Dear Diary – Why Jannah?

In the past year or so, I’ve been finding it difficult to express my emotions to people as I used to do a few years ago. Now, don’t take me wrong, it’s not making me feel depressed or anything, nor do I feel that I am detached from my friends and family members, I’m just not extremely attached as I used to be. In fact, I’ve moved from the need to tell people how I feel to just telling my Creator how I feel. It’s easier, and I can trust Him more too.

So, what does this have to do with Jannah? The answer is in Surah Faatir. Towards the end of the Suraah, Allah tells us how the believers will not feel any stress or anxiety in Jannah, nor will they feel any grief. Alhamdulillah, I’m not stressed, nor am I suffering from anxiety. Alhamdulillah, I do feel some grief in my heart but it’s bearable. What makes it bearable is the fact that I know that these moments will soon pass and if I put my trust in Allah then I will soon feel closer to my Master, my Friend. The reason why Jannah has been very appealing to my heart and mind recently is the fact that it is a reward of gaining Allah SWT’s pleasure. It just hit me 4 days ago that Jannah is a REWARD from the Almighty! We didn’t do anything to deserve Allah creating Jannah for the believers, yet, as a reward Allah decided to give us more than can ever see, hear, touch, smell and even imagine! May Allah SWT forgive us and grant us His Jannah, ameen.

I don’t want to make this too long, I have to go soon. I’m not going to describe what I want in Jannah either, or what I would hope to see, because only Allah and the Prophet SAW can explain what is there so perfectly, and I’ll never be able to put it into my own words. All I can say, is, it just sounds so heart-warming and soothing.

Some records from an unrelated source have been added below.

ML estimates for possibly hypothetical materials

At the ML-r2SCAN+U level, Be$_3$Ni$_3$As$_2$P$_4$O$_{21}$ (C2, no. 5) shows a hole mass of 14 m_e.

According to ML-HSE06 with spin-orbit coupling where it matters, averaged at 300 K, over all directions, ordered CaAl$_2$Sn$_{0.5}$Ge$_{1.5}$Se$_3$ (P2$_1$, no. 4) has a mean hole mass in HSE06 of 0.4 mₑ.

At the ML-r2SCAN+rVV10 level, Ba$_2$Mg$_2$Sb$_2$O (P6$_3$/mmc, no. 194) shows a hole mass of 0.5 m_e.

According to ML-r2SCAN+U, Ca$_6$FeCr$_5$O$_{24}$ (I$\bar{4}$m2, no. 119) has a hole mass of 12 m_e.

According to ML-r2SCAN meta-GGA, Zn$_4$P$_6$N$_{12}$Se (I$\bar{4}$3m, no. 217) has a hole mass of 3.2 m_e.

At the ML-r2SCAN meta-GGA level, LiHfNiAl (F$\bar{4}$3m, no. 216) shows a hole mass of 0.8 m_e.

According to ML-r2SCAN+rVV10, NaB2H6 (I41md) has a hole mass of 3 m_e.

At the ML-r2SCAN meta-GGA level, CaYMnS$_4$ (P$\bar{1}$, no. 2) shows a hole mass of 2.6 m_e.

According to ML-r2SCAN meta-GGA, Na$_2$Ca$_4$USi$_4$O$_{16}$ (P$\bar{1}$, no. 2) has a hole mass of 9 m_e.

At the ML-r2SCAN+rVV10 level, Li$_2$Pt(OH)$_6$ (P$\bar{3}$, no. 147) shows a hole mass of 4 m_e.

According to ML-r2SCAN+rVV10, Si9H11FP2O3 (P3) has a hole mass of 2.3 m_e.

At the ML-r2SCAN+rVV10 level, Si14H16As6Au4 (P21) shows a hole mass of 1.1 m_e.

At the ML-r2SCAN+U level, C$_3$H$_9$Cl$_3$MnN$_2$O$_2$ (Pca2$_1$, no. 29) shows a hole mass of 14 m_e.

At the ML-r2SCAN meta-GGA level, NaLi2Sc3F12 (P4/ncc) shows a hole mass of 12 m_e.

According to ML-r2SCAN+rVV10, H25C16N5O8 (P21) has a hole mass of 14 m_e.

According to ML-r2SCAN+rVV10, Bi2MgO5 (Pbca) has a hole mass of 5 m_e.

At the ML-r2SCAN meta-GGA level, CaBiFeB$_2$O$_7$ (Immm, no. 71) shows a hole mass of 2.3 m_e.

According to ML-r2SCAN meta-GGA, vanadium aluminum niobium sulfide (V₂AlNbS₆) (R-3m) has a hole mass of 2.3 m_e.

According to ML-r2SCAN meta-GGA, Zn$_3$Si$_2$O$_7$ (C222$_1$, no. 20) has a hole mass of 4 m_e.

According to ML-r2SCAN+U+rVV10, Mn$_4$Co$_2$O$_3$F$_{10}$ (C2/c, no. 15) has a hole mass of 5 m_e.

According to ML-r2SCAN+rVV10, C18H20N8O2Pd (P-1) has a hole mass of 11 m_e.

At the ML-r2SCAN meta-GGA level, RbKNiF$_4$ (I4mm, no. 107) shows a hole mass of 14 m_e.

According to ML-r2SCAN+rVV10, KNaAuBi (P2$_1$/m, no. 11) has a hole mass of 0.7 m_e.

According to ML-r2SCAN+rVV10, CsI$_2$F (P4/mmm, no. 123) has a hole mass of 1.2 m_e.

I have so many thoughts running through my mind that I don’t think I’m even making sense. Dear diary, dear readers, I apologise if you think this is a waste of time. I just feel so happy writing this because the more I write the more I realise that Allah knows the state of my heart and Allah alone will help me out of all my difficulties. The more I write the more I smile to myself, wondering if I have any possessions in Jannah. This motivates me to work harder for the sake of Allah SWT, in the path of Allah SWT. A dear Sister told us 4 days ago that Allah has chosen “you”, I am that you, and I want to be that you when Allah says, in His Jannah, “I am pleased with you”.